Anthony Ravlich will be showing how the Pakeha/Maori elite partnership under the Treaty of Waitangi has superceded human rights, originally inherited from Britain in the common law, as the belief we stand for as a nation.
This has been achieved by the omission of a number of human rights in our human rights law which the UN Human Rights Committee has told New Zealand to include on three occasions since the bill of rights was enacted in 1990.
New Zealanders have been completely unaware of the importance the establishment attach to such a ‘road map’ which determines ‘who gets what’. Section 5(a) of the NZ Human Rights Act has since 1993 required that New Zealanders be educated in human rights but the commission states it has never been funded.

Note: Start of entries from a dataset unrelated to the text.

compound; space group; method; shear modulus [GPa]
Be3N2; P63/mmc; ML-r2SCAN+rVV10; 182
intermetallic Mg3Al4Pd8Ru; P1, No. 1; ML-r2SCAN meta-GGA; 50
LaYAsSe; R3m; ML-r2SCAN+rVV10; 48
intermetallic BaSc3; Pm, No. 6; ML-r2SCAN meta-GGA; 16
Cu3BaSi2Te10; Pnma, No. 62; ML-r2SCAN+rVV10; 15
praseodymium iridium telluride PrIrTe; F-43m, No. 216; ML-r2SCAN+rVV10; 40
RbNaMn8Ge2Pt2; P4/nmm, No. 129; ML-r2SCAN meta-GGA; 26
rubidium uranium oxide Rb3U4O12; R-3m, No. 166; ML-r2SCAN+U; 62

Geoffrey Palmer was made Prime Minister for two years primarily to have the NZ Bill of Rights Act passed into law.
The human rights omissions greatly favor the Pakeha/Maori elites and are designed to create a ‘tribal society’. The consequences for New Zealand have been shocking as evidenced by terrible social statistics e.g. recently the country rapporteur for New Zealand on the UN Committee for children described rates of child maltreatment here as ‘staggering’ – New Zealand has been purged of many of its ‘tall poppies’ to ensure unquestioning obedience to the human rights agenda and the list of human rights abuses because of the manipulation of human rights goes on. I will be holding those responsible for the omissions to account as well as seeking compensation for the NZ tragedy at the bottom of the social scale which I described in the Auckland High Court last June. Judge Lyn Stevens (now on the appeal court) was also very concerned and asked me why I had not informed New Zealand society earlier.

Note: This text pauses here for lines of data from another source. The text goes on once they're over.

Estimates, from a fitted model

For each compound: ML-estimated thermal conductivity [W/(cm K)]; ML-estimated formation enthalpy [eV/at.]; ML-estimated volume per atom [Å^3]; ML-estimated bulk modulus B [GPa]
aluminum vanadium oxide Al2VO3 = 0.083 -2.85 9.5 190
DyAgS2 = 0.0102 -1.52 23 63
Ni2Ge2S7 = 0.0465 -0.45 19.2 38
iridium strontium selenide Ir0.268Sr0.402Se2 = 0.0089 -0.76 25 35
lithium bismuth selenide LiBiSe2 = 0.0081 -0.73 24 40
Sm3YTi3SiO14 = 0.0155 -3.59 12.1 170
Sr2Sc2O5 = 0.0296 -3.57 14.5 120
cobalt palladium oxide Co6PdO8 (Fm-3m) = 0.081 -1.24 9.7 200
K3VSe4 = 0.0087 -1.14 31 18
TmSiSb = 0.150 -0.72 23 80
barium lead hafnium oxide Ba0.94Pb0.06HfO3 = 0.052 -3.66 14.6 160
indium copper selenide In1.9Cu0.1Se2.8 = 0.0144 -0.61 28 33
CrSbTe3 = 0.0107 -0.25 28 35
BaGe7P10 = 0.0277 -0.23 22 48
InSb0.28As0.72 = 0.081 -0.24 30 56
lithium silver indium selenide Li0.93Ag0.07InSe2 = 0.0286 -0.94 25 35
Cs3Bi2I6Br3 = 0.00201 -1.12 44 12
chromium copper bismuth sulfide Cr1.3CuBi0.7S4 = 0.0093 -0.64 18.7 75
Ca3PF3 = 0.0394 -3.20 18.2 62
intermetallic SrMg2Bi2 = 0.0382 -0.68 32 36
BaP1.4Nb0.6F12 = 0.0129 -3.16 15.2 16
iron zinc oxide Fe1.95Zn0.05O3 = 0.092 -1.71 10.2 210
TaTl3Se4 = 0.00339 -0.59 30 22
cesium yttrium lutetium hydride CsY0.5Lu0.5H4 = 0.0190 -0.50 17.7 23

But it is the second part of my talk which is likely to eventually get much international attention. The ethical approach to human rights, development and globalization, which I promote and which has been adopted by the Republic Party of NZ, promises to take over from neo liberalism as the world’s dominant way of thinking. The ethical approach continues from my book ‘Freedom from our social prisons: the rise of economic, social and cultural rights (Lexington Books 2008)’ which is a recommended book on the United Nations Practitioner’s Portal on HRBA Programming https://hrbaportal.org/?page_id=3180. The latter shows that a lack of human rights conceptual development at the United Nations which amazingly only considers helping those suffering the worst human rights violations and overlooks the obvious that it is not just about keeping people in a state of dependence, as in a ‘tribal system’, but also allowing them the additional dignity of ‘helping themselves’. The addition of the self-help rights has profound implications for humanity. It was this weakness in the UN system which was exploited by the NZ bureaucrats and Geoffry Palmer. The book proves that the claim of the proponents of neo liberalism that ‘there is no other way’ (TINA) to be completely false. In fact, there is every indication that the ethical approach will greatly improve human well being and world peace.